Too many learners are being allowed to underachieve and the brightest and the most disadvantaged pupils are not getting the help they need, according to Wales' schools watchdog Estyn.

Bill Maxwell, the chief inspector of education and training said he wanted to "tackle mediocrity" and to bring the weaker providers up to the best.

Pupils who are the most able and those from deprived backgrounds are not reaching their full potential, he found.

In his annual report on education and training he said: "We need to raise expectations and motivate learners to be ambitious and to achieve the best they can."

Some pupils give their views on the quality of their education

The report highlighted deep concern over the underperformance of pupils from deprived backgrounds.

It found that at all key stages, pupils entitled to free school meals (a measure used to gauge deprivation) perform much worse than other pupils.

Estyn said that hasn't changed much in three years with the inspectorate saying the poorest pupils are falling behind similar pupils in England.

The report found that the higher the number of children from deprived backgrounds in a school, the worse the performance of all learners.

Looked-after children

A scheme to tackle the link between socio-economic disadvantage and educational under-achievement is under way by the assembly government.

Schools in the Raise (Raising Attainment and Individual Standards in Education) programme have shared £14.5m but the report says it is too early to say if this has helped.

It has called for the development of national benchmarks and targets for improvements in outcomes for disadvantaged pupils.

The report also says the most talent pupils are also not being given the support and encouragement they need.

"Only a minority of schools provide more able and talented learners with tasks that enrich and challenge their learning," it says.

School children sitting exams
Too many pupils leave without good qualifications, say inspectors

Overall, the watchdog found that when children reached key stage three level in Wales, they appear to fall behind their English counterparts.

Wales also fell behind England at key stage 4 (14-16).

Estyn said too many pupils are still leaving school without a good GCSE grade in key subjects.

Learning needs

Inspectors say there is gradual progress across the system, but there is need for further improvement to be made more quickly if Wales is to compete effectively.

The state of school buildings also remains a concern. Estyn says inspectors noted shortcomings in 40% of secondary schools inspected in the past year.

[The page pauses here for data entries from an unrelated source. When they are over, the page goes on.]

First-principles data

orthorhombic MgFeGa4 (space group Pmma) by r²SCAN → nearest neighbours (Fe–Ga) 2.38 Å, nearest neighbours (Mg–Fe) 2.71 Å
orthorhombic FeIrSi (space group Pnma) by r²SCAN → nearest neighbours (Ir–Si) 2.44 Å, nearest neighbours (Fe–Si) 2.49 Å
rhombohedral Hg3CrO2F6 (space group R-3m) by r2SCAN+U+rVV10 → nearest neighbours (Cr–F) 1.83 Å, nearest neighbours (Hg–O) 2.08 Å
monoclinic VP2O7 (space group C2/c) by r2SCAN+U → nearest neighbours (P–O) 1.48 Å, nearest neighbours (V–O) 1.59 Å
orthorhombic RhGa2Sn (space group Cmcm) by r²SCAN → nearest neighbours (Rh–Sn) 2.61 Å, nearest neighbours (Ga–Ga) 2.64 Å
orthorhombic Sr2CaZn (space group Imm2) by r²SCAN → nearest neighbours (Ca–Zn) 3.11 Å, nearest neighbours (Sr–Zn) 3.29 Å
La2MgN2I2 (space group I4/mmm) by r2SCAN+rVV10 → nearest neighbours (Mg–N) 2.09 Å, nearest neighbours (La–N) 2.59 Å, nearest neighbours (Mg–I) 3.32 Å
triclinic C2S7Cl6 (space group P-1) by r2SCAN+rVV10 → nearest neighbours (C–Cl) 1.77 Å, nearest neighbours (C–S) 1.83 Å, nearest neighbours (S–S) 2.03 Å
orthorhombic Cs2CoBr4Cl2 (space group Immm) by r2SCAN+U+rVV10 → nearest neighbours (Co–Cl) 2.28 Å, nearest neighbours (Co–Br) 2.50 Å, nearest neighbours (Cs–Cl) 3.56 Å
orthorhombic FeZr6Br14 (space group Cmce) by r2SCAN+rVV10 → nearest neighbours (Fe–Zr) 2.41 Å, nearest neighbours (Zr–Br) 2.68 Å
rhombohedral Hf3MnFe8 (space group R3m) by r²SCAN → nearest neighbours (Fe–Fe) 2.44 Å, nearest neighbours (Hf–Fe) 2.81 Å, nearest neighbours (Mn–Fe) 2.86 Å
monoclinic Na2InCrSe4 (space group P2/m) by r²SCAN → nearest neighbours (Cr–Se) 2.60 Å, nearest neighbours (In–Se) 2.74 Å, nearest neighbours (Na–Se) 2.93 Å
tetragonal Ag2Zn9Al (space group P4/mmm) by r²SCAN → nearest neighbours (Ag–Zn) 2.74 Å, nearest neighbours (Zn–Al) 2.74 Å, nearest neighbours (Zn–Zn) 2.74 Å
Ni5Al3Ge2 (space group Cmcm) by r²SCAN → nearest neighbours (Ni–Al) 2.38 Å, nearest neighbours (Ni–Ge) 2.41 Å
panichiite (ammonium hexachlorostannate) by r2SCAN+rVV10 → nearest neighbours (N–H) 1.03 Å, nearest neighbours (Sn–Cl) 2.44 Å
orthorhombic KTlCdGeTe4 (space group I222) by r2SCAN+rVV10 → nearest neighbours (Ge–Te) 2.62 Å, nearest neighbours (Cd–Te) 2.86 Å, nearest neighbours (Tl–Te) 3.50 Å, nearest neighbours (K–Te) 3.53 Å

It also cited the issue of unfilled school places as being a major problem for local authorities.

However it praised school improvement services in local authorities and the provision for children with additional learning needs.

School leadership was also praised.

And education options for 14 to 19-year-old was growing but it expected fundamental changes with more collaboration and less competition.

Dr Maxell said: "I am encouraged by what has been achieved over the last 12 months and by the many examples of good practice which I have outlined in this report.

"These show that real progress can be made in tackling the challenges head-on.

"Now we must redouble our efforts to address pockets of weaker and more mediocre practice with the aim of eliminating underachievement throughout Wales."